If two particles of mass m are placed x distance apart then force of attraction $\frac{\mathrm{Gmm}}{{\mathrm{x}}^2} = \mathrm{F}\left(\mathrm{Let}\right)$

Now according to problem particle of mass m is placed at the centre (P) of square.
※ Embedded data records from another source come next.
DFT results

Compound & Symmetry & Method & Net moment [μB/atom] \\
\hline
tetragonal RbIr$_2$Sb$_2$ & I4/mmm, no. 139 & r2SCAN & 0.00 \\
orthorhombic lanthanum oxycyanamide & Fmmm, no. 69 & r2SCAN & 0.00 \\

Calculated properties

Calculations on Al2CuGa (No. 123) with DFT (r2SCAN) yield a formation energy from the elements of -0.05 eV/atom.
Calculations on BiHoK2S4 (No. 10) with r2SCAN+rVV10 yield a formation energy from the elements of -1.58 eV/atom.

Calculated properties

When the reaction Ru(hfac)* + H* → Ru* + Hhfac* on Ru(0001) (Hhfac: hexafluoroacetylacetone (enol), hfac: hexafluoroacetylacetonate) is calculated with harmonic transition-state theory on optB88-vdW//rev-vdW-DF2 (remark: the same calculation in rev-vdW-DF2 missed its lab check on barriers; the saddle is only one stage's, and another may be higher; the barrier may be far too high, as the path may not begin at the reactant's lowest pose; DFT didn't follow the whole path), the log10(k$_{f}$/s⁻¹) at 200 °C, per site at unit coverages is -4.7, the log10(k$_{f}$/s⁻¹) at 300 °C, per site at unit coverages is -1.5, the log10(k$_{f}$/s⁻¹) at 400 °C, per site at unit coverages is 0.8 and the lg(k$_{rev}$/s⁻¹) at 300 °C, site-normalised, unit coverages is 2.2.

We ran harmonic transition-state theory on r²SCAN+rVV10//rev-vdW-DF2 on the reaction cyclo[C(CH2CH3)(O)CHCHCHCHCH]* → PhEt* + O* on Mo(110) (PhEt: ethylbenzene) (remark: the same calculation in rev-vdW-DF2 missed its lab check on barriers) and found that its log10 of the forward rate constant in s⁻¹ at 200 °C is 12.0, its log10 of the forward rate constant in s⁻¹ at 300 °C is 12.2, its log10 of the forward rate constant in s⁻¹ at 400 °C is 12.4 and its lg(k$_{rev}$/s⁻¹) at 300 °C, site-normalised, unit coverages is -5.3.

Compound & Space group & Case & Functional & Theoretical band gap [eV] & expt. \\
\hline
VHfCN & P4/mmm, No. 123 & - & PBE & 0.00 & - \\
anhydrous lithium hydroxide & P4/nmm, No. 129 & - & HSE06@PBE & 6.15 & - \\
xenotime YPO4 & I41/amd & - & r2SCAN & 6.59 & optical gap 8.55 eV (powder, 7 K, exciton peak in VUV luminescence excitation spectrum) \\
CdCl2-type nickel dichloride & R-3m, No. 166 & at 1.5 GPa & PBEsol & 0.81 & NiCl2 (R-3m) at ambient pressure: band gap 4.7 eV (single crystal, 100 K, photoconductivity) \\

Simulation summary

C54 TiSi$_{2}$(001) surface
functional: r2SCAN
γ$_{surf}$: 2.00 J/m²

La$_{2}$SnO (P4/nmm, No. 129)
functional: r2SCAN
bulk modulus B$_{0}$: 68 GPa

AgBi4Te6I (P3m1), no spin
functional: r2SCAN+D4
bulk modulus B$_{0}$: 25 GPa

Sr$_{7}$GaRu$_{8}$F$_{48}$ (P1, No. 1)
functional: r2SCAN
heat of formation: -2.77 eV/atom

ScMnPt2 (P4/mmm)
functional: r2SCAN
lowest E$_{f}$ (antisite pair): 0.73 eV

RuSn(110) surface (Pm$\bar{3}$m, No. 221), sites: 1
functional: RPA, on RPBE's structures
adsorption energy ΔE$_{ads}$ of F at the random-phase approximation (RPA) level: 0.28 eV

CdSnSbP (I212121)
functional: HSE06
computed band gap E$_{g}$: 0.38 eV

BaPt4GaGe (Cmmm), (311) surface
functional: r2SCAN+rVV10
work function: 3.27 eV

Mo5C2 (C2/c), dilute In solute
functional: r2SCAN
enthalpy of solution of In: 1.50 eV
enthalpy of solution of In at saturation: 1.57 eV
In impurity relaxation volume Ω$_{rel}$: 5.2 Å³

UTa2O7 (Imma)
functional: r2SCAN+U
D$_{calc}$: 8.28 g/cm^3
decomposition energy ΔE$_{d}$ (compound minus competing phases): 36 meV per atom

half-Heusler MgPtSb(110) surface (F$\bar{4}$3m, No. 216)
functional: r2SCAN
γ$_{surf}$: 0.99 J/m²

Zr$_{2}$C (P$\bar{3}$m1, No. 164)
functional: r2SCAN
maximum on-site magnetic moment: 0.08 μB
magnetization: 0.00 T
magnitude of the spin polarization at the Fermi level: 0.00 %
energy of the lowest non-ferromagnetic order relative to the ferromagnetic state: -13 meV per magnetic atom

CdGaSbTe(100) surface (Pmn2$_{1}$, No. 31), against: TiO2
functional: HSE06, as a correction to r2SCAN+rVV10
HSE06 ionisation potential (IP): 5.14 eV
depth of the HSE06 conduction band minimum below the vacuum level: 3.89 eV

scheelite SrWO4 (I41/a), (001) surface
functional: band alignment (HSE06, as a correction to r2SCAN+U)
ΔE$_{c}$ relative to InP (HSE06): 1.91 eV
HSE06 VBO for holes coming from InP: 2.79 eV
limiting energy barrier from InP at the lowest-energy facet with the HSE06 hybrid functional: 1.91 eV

MnNi7 (Fm-3m), (111) surface
functional: the study of adsorption in BEEF-vdW (on RPBE's structures)
Bayesian error estimate σ for the adsorption energy of hydrogen (BEEF-vdW): 0.08 eV
Bayesian error estimate σ for the adsorption energy of sulfur (BEEF-vdW): 0.14 eV
BEEF-vdW ensemble uncertainty in the adsorption energy difference between H and S: 0.10 eV

FeNi$_{12}$Ge$_{3}$ (P4/mmm, No. 123)
functional: r2SCAN
D$_{calc}$: 9.23 g/cm^3
decomposition energy ΔE$_{d}$ (compound minus competing phases): 9 meV per atom
E$_{coh}$: 4.72 eV/atom
Fermi-level density of states: 0.50 per eV per atom

KInSe$_{2}$ (I$\bar{4}$2d, No. 122)
functional: HSE06
computed band gap E$_{g}$: 2.26 eV
experiment: KInSe2 (C2/c): optical gap = 2.71 eV (at an unstated temperature, from a Tauc plot of absorption, on a film)

YMgAg(21$\bar{3}$0) surface (P$\bar{6}$2m, No. 189)
functional: r2SCAN
γ$_{surf}$: 1.10 J/m²

Ti$_{4}$TaC$_{5}$ (I4/mmm, No. 139)
functional: r2SCAN
net spin moment: 0.00 μB per atom

Hf4ZrC5 (I4/m), neutral C vacancy
functional: r2SCAN
change in net spin moment caused by a single vacancy: 0.00 μB

Hg8Cd7IrTe8Se8 (P1)
functional: r2SCAN+rVV10
D$_{calc}$: 7.15 g/cm^3
E$_{coh}$: 2.31 eV/atom

Zn4Te3Se (P-43m), Cu on Zn's site
functional: r2SCAN+rVV10, against HSE06's band edges
acceptor transition level relative to the valence band maximum: 0.63 eV
deepest defect energy level (above the VBM or below the CBM, whichever is closer): 0.63 eV
defect luminescence band maximum: 1.30 eV
classical energy barrier to non-radiative capture at the defect: 2.64 eV

CaAlGe$_{2}$(10$\bar{1}$0) surface (P$\bar{3}$m1, No. 164)
functional: r2SCAN
work function: 3.03 eV

Na$_{3}$Fe$_{5}$O$_{9}$ (C2/c, No. 15)
functional: r2SCAN+rVV10
surface energy weighted by Wulff facet area fractions: 1.07 J/m²
relative area of the most exposed facet family in the Wulff construction: 34 %
ECS flatness: 1.49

Then it will experience four forces

${\mathrm{F}}_{\mathrm{PA}} = \mathrm{force} \mathrm{at} \mathrm{point} \mathrm{P} \mathrm{due} \mathrm{to} \mathrm{particle} \mathrm{A} = \frac{\mathrm{Gmm}}{{\mathrm{x}}^2} = \mathrm{F}$

Similarly, ${\mathrm{F}}_{\mathrm{PB}} = \frac{\mathrm{G}2\mathrm{mm}}{{\mathrm{x}}^2} = 2\mathrm{F}, {\mathrm{F}}_{\mathrm{PC}} = \frac{\mathrm{G}3\mathrm{mm}}{{\mathrm{x}}^2} = 3 \mathrm{F}$ and ${\mathrm{F}}_{\mathrm{PD}} = \frac{\mathrm{G}4\mathrm{mm}}{{\mathrm{x}}^2} = 4\mathrm{F}$

Hence the net force on P

${\overrightarrow{\mathrm{F}}}_{\mathrm{net}} = {\overrightarrow{\mathrm{F}}}_{\mathrm{PA}}+{\overrightarrow{\mathrm{F}}}_{\mathrm{PB}}+{\overrightarrow{\mathrm{F}}}_{\mathrm{PC}}+{\overrightarrow{\mathrm{F}}}_{PD} = 2\sqrt{2} \mathrm{F}$

$\therefore {\overrightarrow{\mathrm{F}}}_{\mathrm{net}} = 2\sqrt{2}\frac{\mathrm{Gmm}}{{\mathrm{x}}^2} = 2\sqrt{2}\frac{{\mathrm{Gm}}^2}{{\left({\displaystyle \frac{\mathrm{a}}{\sqrt{2}}}\right)}^2}$

     [x = $\frac{\mathrm{a}}{\sqrt{2}} = \mathrm{half} \mathrm{of} \mathrm{the} \mathrm{diagonal} \mathrm{of} \mathrm{the} \mathrm{square}$]

   = $\frac{4\sqrt{2}{\mathrm{Gm}}^2}{{\mathrm{a}}^2}$